The structure of Pythagorean triples is well-known. Let us consider the circle $x^2+y^2=1$ and a line with rational slope through $(1,0)$: by Vieta's theorem the second intersection with the circle is a point with rational coordinates, and if $P(x,y)\neq(1,0)$ is a point on the unit circle with rational coordinates the line joining $P$ with $(1,0)$ has a rational slope. By computing in a explicit way the non-trivial intersection between $x^2+y^2=1$ and a line through $(1,0)$ with slope $t\in\mathbb{Q}$ we get that

Every rational point $P(x,y)$ on $x^2+y^2=1$ is of the form $x=\frac{1-t^2}{1+t^2}, y=\frac{2t}{1+t^2}$ for some $t\in\mathbb{Q}\cup\{\infty\}$.

Every rational point on $x^2+y^2=1$ is associated with a Pythagorean triple by $$ \left(\frac{a}{c},\frac{b}{c}\right)\in S^1 \mapsto (a,b,c)\in\mathbb{Z}^3, a^2+b^2=c^2.$$ In particular:

Corollary: if $a,b,c$ are positive integers such that $a^2+b^2=c^2$, up to switching $a$ and $b$ we have $$ a = d(2pq),\quad b=d(p^2-q^2),\quad c=d(p^2+q^2) $$ with $d\geq 1$, $p\geq q\geq 1$, $\gcd(p,q)=1$ and at least one number between $p,q$ being even.

This generates the whole set of Pythagorean triples, and the constraint $d=1$ gives the primitive pythagorean triples.

Answer 2

Yes. There are, in fact, ways to generate infinitely many pythagorean triples. Suppose we have $$a,b,c \in \mathbb N$$

METHOD 1: Let $a$ be some odd number. Then set $$b=\frac{a^2-1}{2}$$ and set $$c=\frac{a^2+1}{2}$$ Ta da! $a^2+b^2=c^2$!

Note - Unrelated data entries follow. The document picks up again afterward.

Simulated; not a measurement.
{"formula": "ErMn6Sn6", "space_group": "P6/mmm", "property": "electric field gradients and quadrupole couplings", "method": {"name": "r²SCAN", "program": "our DFT code", "known_error": "In our tests on 74 crystals, none a known magnet or with a U, 83 quadrupole couplings lay typically 10% from the measured ones, but small ones can be far off, and in four salts with nearly degenerate d orbitals Fe's Mössbauer splittings were mostly 1.6 to 3 times too large."}, "notes": ["The gradients are for atoms at rest. Vzz is the tensor's principal value of largest size. A coupling is the size of eQVzz/h, for the isotope's tabulated quadrupole moment Q (Stone, IAEA, INDC(NDS)-0833, 2021). A site's number counts its element's sites in the structure's order.", "Spin–orbit coupling is left out, which can move the gradients at and beside Sn. In our tests it moved some heavy elements' by next to nothing, and Bi's in Bi₂Se₃ by over half.", "In our tests on five metals of lanthanides with 4f in the core, each relaxed in both codes, our DFT code's and VASP's gradients at atoms other than the lanthanide and Pt differed by up to a quarter, and small ones and their asymmetries by more.", "Any hyperfine field from the 4f moments of Er is left out.", "The remaining notes are on the crystal's structure and ground state.", "Er is calculated as trivalent, with its 4f electrons held in the core, so their moment and levels are left out. Its PAW file is pslibrary's, regenerated with an added f projector that was set by agreement with VASP.", "The ground state's values with spin–orbit coupling are our DFT code's without it, plus the changes that VASP finds in r²SCAN, since our DFT code can't add it with our PAW files that hold 4f electrons in the core.", "r²SCAN can give a metal moments that are too large, or that the real one lacks, and can choose the wrong order.", "r²SCAN's large moments on Mn made several metals' volumes over 5% too large in our tests."], "caution": "Some of these results are doubtful; see the notes after them.", "values": {"sites": {"Er": {"Vzz_1e21_V_per_m2": null}, "Mn": {"Vzz_1e21_V_per_m2": -3.93, "asymmetry": 0.56, "isotope": "55Mn", "quadrupole_coupling_size_MHz": 31.3, "highest_NQR_line_MHz": 8.91}, "Sn1": {"Vzz_1e21_V_per_m2": -12.1, "asymmetry": 0.04}, "Sn2": {"Vzz_1e21_V_per_m2": -19.5, "asymmetry": 0.11}, "Sn3": {"Vzz_1e21_V_per_m2": -2.7, "asymmetry": 0.62}}}, "structure": {"cell": {"a": 5.632, "c": 9.073}, "sites": [["Er", "1a", 0, 0, 0], ["Mn", "6i", 0.5, 0, 0.2468], ["Sn", "2c", "1/3", "2/3", 0], ["Sn", "2d", "1/3", "2/3", 0.5], ["Sn", "2e", 0, 0, 0.3376]], "relaxed_in": "r²SCAN", "starting_structure": "a calculated one from the Materials Project"}, "ground_state": {"method": "r²SCAN", "program": "our DFT code", "energy_above_hull_meV_per_atom": 1, "magnetic_order_without_4f_moments": "antiferromagnetic"}, "notes_on_the_results": {"notes": ["In 10²¹ V/m², Vzz comes out as +1.95 (asymmetry 0.93) at Er. That isn't given as a value, since the 4f electrons are frozen as a round shell, which leaves out their own gradient.", "By Löwdin's projections, Mn's d orbitals hold 5.73 electrons, and dxy + dx²−y² − (dxz + dyz)/2 − dz² is −0.13, with z along the axis of Vzz. These counts move charge from anions to cations, so they compare only between sites with like neighbours, and to about 0.03 electron. A positive imbalance makes Vzz more positive, but uneven p orbitals, which aren't counted, often outweigh it.", "At Sn1, Sn2 and Sn3, a coarser mesh of k-points may change the gradient by up to a quarter, or by 0.04 × 10²¹ V/m² where it is small.", "The gradients are those of the magnetic state, whose order, uneven filling of the orbitals or slight distortion can give a site a gradient or an asymmetry that the structure's symmetry forbids. Where it makes a site's atoms differ, the largest is given. Vzz runs from −3.93 to −2.76 at Mn. An NQR line leaves out the hyperfine field of that order, which would split it.", "Where the asymmetry is near 1, Vzz's sign and axis say little.", "The remaining notes are on the crystal's structure and ground state.", "In its magnetic order, a distortion strains the crystal by up to 0.5% and shifts atoms by up to 0.03 Å, which is averaged out in the structure that is given."]}, "run_times": {"this_property": ["Our DFT code, r²SCAN single point with electric field gradients, 2 runs (26 atoms, spin-polarised): 2.2 min (120 k-points) and 2.5 min (243 k-points) on 16 vCPUs (AMD EPYC).", "Our DFT code, r²SCAN single point (26 atoms, 300 k-points, spin-polarised): 5.0 min on 16 vCPUs (AMD EPYC).", "Together these used 2.6 vCPU-hours."]}}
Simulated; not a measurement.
{"formula": "Ba3(CO3)Cl4", "space_group": "Pnma", "property": "orbital make-up of the electronic states", "method": {"name": "r²SCAN, with Löwdin's projections of the states", "program": "our DFT code", "known_error": "In our tests on 61 crystals, our DFT code and VASP agreed within 0.05 eV on a centre and 1 point on a share nine times in ten, but another choice of orbitals often changes a share by 10 to 60% of itself, and typically moves a centre by 0.1 eV, or by 0.3 for an early metal's d and 0.7 for a metal's p."}, "notes": ["Our DFT code projects the states on free atoms' orbitals, made orthogonal by Löwdin's method, and our own script averages over energy, so counts and shares are approximate.", "A shell's centre is the mean energy of the middle 80% of its filled states, over all its element's atoms, and its marks are the means around their 10% and 90% points. Its count includes its share of the bonds, so a formally empty shell has one too.", "What a shell has below the lowest energy that is counted, as in the 2s bands of N, O and F, is left out, so its count can be short.", "Energies are from the valence-band top, and states are counted down to −12 eV, or −17 for Ba 5p. A shell may have gaps between its marks, so its centre is a mean and needn't be a level. Weight in a distant band can pull a mark far out, and the centre too.", "The shares of the highest filled and the lowest empty state are means over any states that are degenerate with them. Those within 0.3 eV can differ, since a flatter band nearby can outweigh that state.", "The rest of the states lies in shells that aren't named, such as most elements' outer s, or in no orbital, as between the atoms. Most metals' empty p shells aren't projected on, so their neighbours' counts and shares take in part of that weight.", "The empty d shell of Ba is projected on for the shares, and not for the counts.", "The d shell of Ba is wide enough to take in part of the neighbours' states, so its weight in the filled states can be too high.", "These states are calculated without spin–orbit coupling, which would split Ba 5p.", "The remaining notes are on the crystal's structure and ground state.", "The gap in r²SCAN is typically 20 to 30% too narrow, by our tests."], "values": {"filled_shells": {"Ba 5p": {"electrons_per_atom": 6.0, "centre_eV": -10.73, "lower_mark_eV": -11.0, "upper_mark_eV": -9.9}, "C 2p": {"electrons_per_atom": 1.4, "centre_eV": -5.59, "lower_mark_eV": -6.0, "upper_mark_eV": -5.4}, "O 2p": {"electrons_per_atom": 4.9, "centre_eV": -2.82, "lower_mark_eV": -6.6, "upper_mark_eV": -0.5}, "Cl 3p": {"electrons_per_atom": 5.8, "centre_eV": -1.41, "lower_mark_eV": -2.2, "upper_mark_eV": -0.7}}, "shares_within_0.3_eV_of_the_valence_band_top_percent": {"O 2p": 92, "Cl 3p": 4, "Ba 5d": 3, "the rest": 1}, "shares_within_0.3_eV_of_the_conduction_band_bottom_percent": {"Ba 5d": 79, "C 2p": 5, "O 2p": 3, "Cl 3p": 2, "the rest": 11}, "shares_of_the_highest_filled_state_percent": {"O 2p": 94, "Cl 3p": 2, "Ba 5d": 2, "the rest": 1}, "shares_of_the_lowest_empty_state_percent": {"Ba 5d": 81, "C 2p": 4, "O 2p": 3, "Cl 3p": 1, "the rest": 11}}, "structure": {"cell": {"a": 8.411, "b": 9.557, "c": 12.472}, "sites": [["Ba", "4c", 0.045, 0.25, 0.0354], ["Ba", "8d", 0.0501, 0.5075, 0.3195], ["C", "4c", 0.2775, 0.25, 0.2887], ["O", "4c", 0.1403, 0.25, 0.2437], ["O", "8d", 0.1573, 0.6324, 0.8137], ["Cl", "4c", 0.1617, 0.25, 0.7965], ["Cl", "4c", 0.4514, 0.25, 0.0143], ["Cl", "8d", 0.1952, 0.5409, 0.08]], "relaxed_in": "r²SCAN", "starting_structure": "a calculated one from the Materials Project"}, "ground_state": {"method": "r²SCAN", "program": "our DFT code", "energy_above_hull_meV_per_atom": 0, "magnetic_order": "none"}, "notes_on_the_results": {"notes": ["The highest energy at which Ba 5p holds most of the states is −10.18 eV, and the next band begins 2.75 eV above that."]}, "run_times": {"this_property": ["Our DFT code, r²SCAN single point with density of states, 2 runs (44 atoms, 3×3×3 k-mesh, 210-point k-mesh for the density of states): 1.9 to 2.0 min each on 16 vCPUs (AMD EPYC).", "Of these, the runs added for the analysis of the shells (methods run: r²SCAN) used 31 vCPU-minutes.", "Of these, the runs added for the analysis of the band edges (methods run: r²SCAN) used 33 vCPU-minutes.", "A calculation may also rest on runs that weren't added for it."]}}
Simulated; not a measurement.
{"series": "Rh(Me-amd)(CO)2* (Me-amd is N,N'-dimethylacetamidinate, C4H9N2), on the clean faces of conductors", "what_changes": "the face", "about": "These values are gathered from the members' own records, and the series may have further members that aren't given here. A pair of members is compared in the methods that have both. The methods disagree on it if two put it in opposite orders, each by more than any stated margin, and it's otherwise too close to tell if one is within that margin. Signs are counted likewise. A percentage is null where the mean size is within the margin. Agreement between methods doesn't show that they're right.", "quantities": [{"quantity": "the energy of Rh(Me-amd)(CO)2(g) → Rh(Me-amd)(CO)2*, in eV", "methods_and_checks": ["Plane-wave PAW DFT. rev-vdW-DF2 made the structures and vibrations, from starts that learned potentials proposed, and r²SCAN+rVV10, optB88-vdW and RPBE are single points on those structures. optB88-vdW is close kin to rev-vdW-DF2, so their agreement shows little, and RPBE has no dispersion, so it binds large fragments too weakly. A star marks what is adsorbed. Each fragment is alone in its cell on a clean face, where a film that grows is crowded and rough. Energies are electronic, with no zero-point energy unless they say so. Against 9 binding energies of H, O and small molecules on Ru, Rh and Ir, derived from measurements, the mean absolute error was 0.33 eV (29% of the mean size) in rev-vdW-DF2, 0.49 (43%) in r²SCAN+rVV10, 0.33 (29%) in optB88-vdW and 0.29 (25%) in RPBE. In rev-vdW-DF2, all of them were too strong. RPBE's error is mostly that of NH₃ and two alkanes, which it binds too weakly or not at all. In rev-vdW-DF2, 7 differences between them of over 0.2 eV (0.61 on average) were 25% off, and 100% had the right sign. So rev-vdW-DF2 missed our pass mark (0.2 eV and 25%, with differences under 50% off and 85% right in sign). Trends between faces are barely tested. No measured case had a halogen, a precursor or a large ligand, or was on Mo or a compound. In all 26 whole reactions that were checked against tabulated enthalpies (of metal halides, carbonyls and RuO₄), all four methods put the way from the gaseous precursor to the film too far uphill, by a mean 1.6 to 1.9 eV a molecule (47% to 57% of the mean size). Their spread doesn't show this error, and how it's shared among the steps is unknown."], "members": [{"member": "MnP-type RhSi(011)", "note": "In DFT 1 of its 4 starts didn't stay whole, and the lowest of those became Rh(CO)2* + Me-amd*, so this minimum may be a high and short-lived one, whose energy is no guide to how strongly the face binds it.", "rev-vdW-DF2": -3.62, "r²SCAN+rVV10": -4.01, "optB88-vdW": -3.61, "RPBE": -1.62}, {"member": "Rh(111)", "rev-vdW-DF2": -3.56, "r²SCAN+rVV10": -4.22, "optB88-vdW": -3.51, "RPBE": -0.97}, {"member": "RhAl(110)", "rev-vdW-DF2": -3.02, "r²SCAN+rVV10": -3.42, "optB88-vdW": -3.05, "RPBE": -1.01}], "agreement": {"margin": 0.05, "all methods but RPBE": {"on_each_member's_sign": {"agree": 3, "disagree": 0}, "on_each_pair's_order": {"agree": 2, "disagree": 1}}, "all methods": {"on_each_member's_sign": {"agree": 3, "disagree": 0}, "on_each_pair's_order": {"agree": 1, "disagree": 1, "too_close_to_tell": 1}}, "r²SCAN+rVV10 against rev-vdW-DF2": {"on_each_member's_sign": {"agree": 3, "disagree": 0}, "on_each_pair's_order": {"agree": 2, "disagree": 1}, "mean_difference": -0.483, "mean_absolute_difference_as_percent_of_the_mean_size": 14.2, "mean_absolute_difference_in_changes_between_members_as_percent_of_their_mean_size": 45.0}, "optB88-vdW against rev-vdW-DF2": {"on_each_member's_sign": {"agree": 3, "disagree": 0}, "on_each_pair's_order": {"agree": 3, "disagree": 0}, "mean_difference": 0.01, "mean_absolute_difference_as_percent_of_the_mean_size": 0.9, "mean_absolute_difference_in_changes_between_members_as_percent_of_their_mean_size": 13.3}, "RPBE against rev-vdW-DF2": {"on_each_member's_sign": {"agree": 3, "disagree": 0}, "on_each_pair's_order": {"agree": 2, "disagree": 0, "too_close_to_tell": 1}, "mean_difference": 2.2, "mean_absolute_difference_as_percent_of_the_mean_size": 64.7, "mean_absolute_difference_in_changes_between_members_as_percent_of_their_mean_size": 98.3}}}]}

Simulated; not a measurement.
{"formula": "BaRh2B2", "space_group": "Fddd", "property": "orbital make-up of the electronic states", "method": {"name": "r²SCAN, with Löwdin's projections of the states", "program": "our DFT code", "known_error": "In our tests on 61 crystals, our DFT code and VASP agreed within 0.05 eV on a centre and 1 point on a share nine times in ten, but another choice of orbitals often changes a share by 10 to 60% of itself, and typically moves a centre by 0.1 eV, or by 0.3 for an early metal's d and 0.7 for a metal's p."}, "notes": ["Our DFT code projects the states on free atoms' orbitals, made orthogonal by Löwdin's method, and our own script averages over energy, so counts and shares are approximate.", "A shell's centre is the mean energy of the middle 80% of its filled states, over all its element's atoms, and its marks are the means around their 10% and 90% points. Its count includes its share of the bonds, so a formally empty shell has one too.", "Energies are from the Fermi level, and states are counted down to −12 eV, or −17 for Ba 5p and B 2p. A shell may have gaps between its marks, so its centre is a mean and needn't be a level. Weight in a distant band can pull a mark far out, and the centre too.", "Densities of states are of both spins, and are converged to about 5%, except beside narrow peaks and in dips. Those at the Fermi level are averaged over about 0.1 eV, so beside a steep edge they take in its tail.", "The rest of the states lies in shells that aren't named, such as most elements' outer s, or in no orbital, as between the atoms. Most metals' empty p shells aren't projected on, so their neighbours' counts and shares take in part of that weight.", "The empty d shell of Ba is projected on for the shares, and not for the counts.", "The d shell of Ba is wide enough to take in part of the neighbours' states, so its weight at the Fermi level can be too high.", "These states are calculated without spin–orbit coupling, which would split Ba 5p."], "values": {"filled_shells": {"Ba 5p": {"electrons_per_atom": 5.9, "centre_eV": -13.26, "lower_mark_eV": -13.7, "upper_mark_eV": -11.1}, "Rh 4d": {"electrons_per_atom": 8.2, "centre_eV": -3.36, "lower_mark_eV": -6.0, "upper_mark_eV": -1.8}, "B 2p": {"electrons_per_atom": 2.4, "centre_eV": -3.51, "lower_mark_eV": -6.2, "upper_mark_eV": -0.8}}, "states_at_the_fermi_level_per_eV_per_atom": 0.23, "mean_states_per_eV_per_atom_in_ranges_from_the_fermi_level": {"−1.5 to 0 eV": 0.29, "−0.3 to 0 eV": 0.26, "0 to 0.3 eV": 0.21, "0 to 1.5 eV": 0.41}, "shares_at_the_fermi_level_percent": {"B 2p": 39, "Rh 4d": 31, "Ba 5d": 19, "the rest": 11}, "states_at_the_fermi_level_per_eV_per_atom_of_its_element": {"Ba 5d": 0.22, "Rh 4d": 0.18, "B 2p": 0.23}}, "structure": {"origin_choice": 2, "cell": {"a": 6.208, "b": 9.519, "c": 10.827}, "sites": [["Ba", "8a", 0.125, 0.125, 0.125], ["Rh", "16g", 0.125, 0.125, 0.4938], ["B", "16f", 0.125, 0.4586, 0.125]], "relaxed_in": "r²SCAN", "starting_structure": "a calculated one from the Open Quantum Materials Database"}, "ground_state": {"method": "r²SCAN", "program": "our DFT code", "energy_above_hull_meV_per_atom": 47, "magnetic_order": "none"}, "notes_on_the_results": {"notes": ["Within 1.5 eV of the Fermi level the density of states, per eV and atom and averaged over about 0.1 eV, is highest (0.77) at +1.25 eV. Within 1.5 eV of the Fermi level it is lowest (0.19) at +0.10 eV.", "The remaining notes are on the crystal's structure and ground state.", "The crystal lies 47 meV per atom above another structure of this formula, a measured one (COD 7209430) in space group I4/mmm."]}, "run_times": {"this_property": ["Our DFT code, r²SCAN single point with density of states, 2 runs (10 atoms, 8×8×8 k-mesh, 14×14×14 k-mesh for the density of states): 25 to 31 s each on 16 vCPUs (AMD EPYC).", "Of these, the runs added for the analysis of the shells (methods run: r²SCAN) used 8.3 vCPU-minutes.", "Of these, the runs added for the analysis of the Fermi level (methods run: r²SCAN) used 6.7 vCPU-minutes.", "A calculation may also rest on runs that weren't added for it."]}}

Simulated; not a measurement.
{"formula": "K3Ce2USe6", "space_group": "C2/m", "property": "electric field gradients and quadrupole couplings", "method": {"name": "r²SCAN+rVV10", "program": "dft", "known_error": "In our tests on 74 crystals, none a known magnet or with a U, 83 quadrupole couplings lay typically 10% from the measured ones, but small ones can be far off, and in four salts with nearly degenerate d orbitals Fe's Mössbauer splittings were mostly 1.6 to 3 times too large."}, "notes": ["The gradients are for atoms at rest. Vzz is the tensor's principal value of largest size. A coupling is the size of eQVzz/h, for the isotope's tabulated quadrupole moment Q (Stone, IAEA, INDC(NDS)-0833, 2021). A site's number counts its element's sites in the structure's order.", "Spin–orbit coupling is left out, which can move the gradients at and beside Ce and U. In our tests it moved some heavy elements' by next to nothing, and Bi's in Bi₂Se₃ by over half.", "The gradients are those of the magnetic state, whose order, uneven filling of the orbitals or slight distortion can give a site a gradient or an asymmetry that the structure's symmetry forbids. Where it makes a site's atoms differ, the largest is given. An NQR line leaves out the hyperfine field of that order, which would split it.", "The remaining notes are on the crystal's structure and ground state.", "r²SCAN leaves the 4f electron of trivalent Ce at the Fermi level, which can make an insulator a metal. A partly filled 4f shell has several states in r²SCAN, and a calculation can end in one that is up to 0.1 eV per atom above the lowest.", "A partly filled 5f shell has several states in r²SCAN, and a calculation can end in one that is up to 0.1 eV per atom above the lowest, with another gap and another ranking of the magnetic orders.", "The ground state's moments on uranium are the spins alone, without the orbital moments that spin–orbit coupling brings. The real moments on uranium, and their order, may be quite different, or they may vanish.", "r²SCAN puts the filled 5f levels of uranium too high and the empty ones too low, so the real gap may be much wider than r²SCAN's.", "r²SCAN+rVV10 can choose the wrong magnetic order, or give one to a crystal that really has none."], "caution": "The crystal's structure or ground state is in some doubt; see the notes after the results.", "structure": {"cell": {"a": 7.538, "b": 13.056, "c": 7.953, "beta": 108.42}, "sites": [["K", "2a", 0, 0, 0], ["K", "4g", 0, 0.3326, 0], ["Ce", "4h", 0, 0.1666, 0.5], ["U", "2d", 0, 0.5, 0.5], ["Se", "4i", 0.2406, 0, 0.7139], ["Se", "8j", 0.2366, 0.3346, 0.7137]], "relaxed_in": "r²SCAN+rVV10", "starting_structure": "a calculated one from the Alexandria database"}, "values": {"sites": {"K1": {"Vzz_1e21_V_per_m2": -1.03, "asymmetry": 0.11, "Vzz_axis": "at 47° to its shortest bond (to Se)", "isotope": "39K", "quadrupole_coupling_size_MHz": 1.5, "highest_NQR_line_MHz": 0.752}, "K2": {"Vzz_1e21_V_per_m2": -1.02, "asymmetry": 0.04, "Vzz_axis": "at 47° to its shortest bond (to Se)", "isotope": "39K", "quadrupole_coupling_size_MHz": 1.49, "highest_NQR_line_MHz": 0.745}, "Ce": {"Vzz_1e21_V_per_m2": null}, "U": {"Vzz_1e21_V_per_m2": null}, "Se1": {"Vzz_1e21_V_per_m2": 0.4, "asymmetry": 0.33}, "Se2": {"Vzz_1e21_V_per_m2": 0.4, "asymmetry": 0.4}}}, "ground_state": {"method": "r²SCAN+rVV10", "program": "dft", "energy_above_hull_meV_per_atom": 0, "magnetic_order": "ferromagnetic", "kind_of_order_is_decided_in_this_method": false}, "notes_on_the_results": {"notes": ["In 10²¹ V/m², Vzz comes out as +3.31 (asymmetry 0.00) at Ce and +3.98 (asymmetry 0.01) at U. That isn't given as a value, since the f shell may be partly filled, and this calculation can't be relied on for which of its orbitals are filled.", "The remaining notes are on the crystal's structure and ground state.", "The magnetic order is undecided, since the lowest states are too close to rank with confidence.", "The gap depends on the order: in r²SCAN+rVV10 and on the same k-points, another state, with opposed spins and no net moment, has a gap that is 0.09 eV wider."]}, "run_times": {"this_property": ["r²SCAN+rVV10 single point with electric field gradients (12 atoms, 160 k-points, spin-polarised): 8.1 min on 16 vCPUs (Intel Xeon)."]}}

METHOD 2: Let $a \ge 8$ be some doubly even number. Then set $$b=\frac{a^2}{4}-1$$ and $$c=\frac{a^2}{4}+1$$ Ta da! Even more pythagorean triples!

These are both proven to work easily; however, I have not figured out how to prove or disprove that all pythagorean triples can be generated by one of these two methods.

Does this help?

Answer 3

Euclid's formula generates primitive Pythagorean triples. Your example, $b = 2 m n = 1308, a = m^2 - n^2 = 3815$ has no solution in integers because $\gcd(a,b) = 109$. (Note that $b = 2 m n$ always has to be the even member of the pair.) For primitive Pythagorean triples, $\gcd(a,b) = 1$. The primitive triple with $a = 3815/109 = 35$ and $b = 1308/109 = 12$ is given by $m = 6, n = 1$.

To get all Pythagorean triples, use $a = g(m^2 - n^2), b = g(2 m n)$, where $g$ is the common factor of $a$ and $b$ and is allowed to range over all positive integers, and $m$ and $n$ range over all positive integers with $m > n$.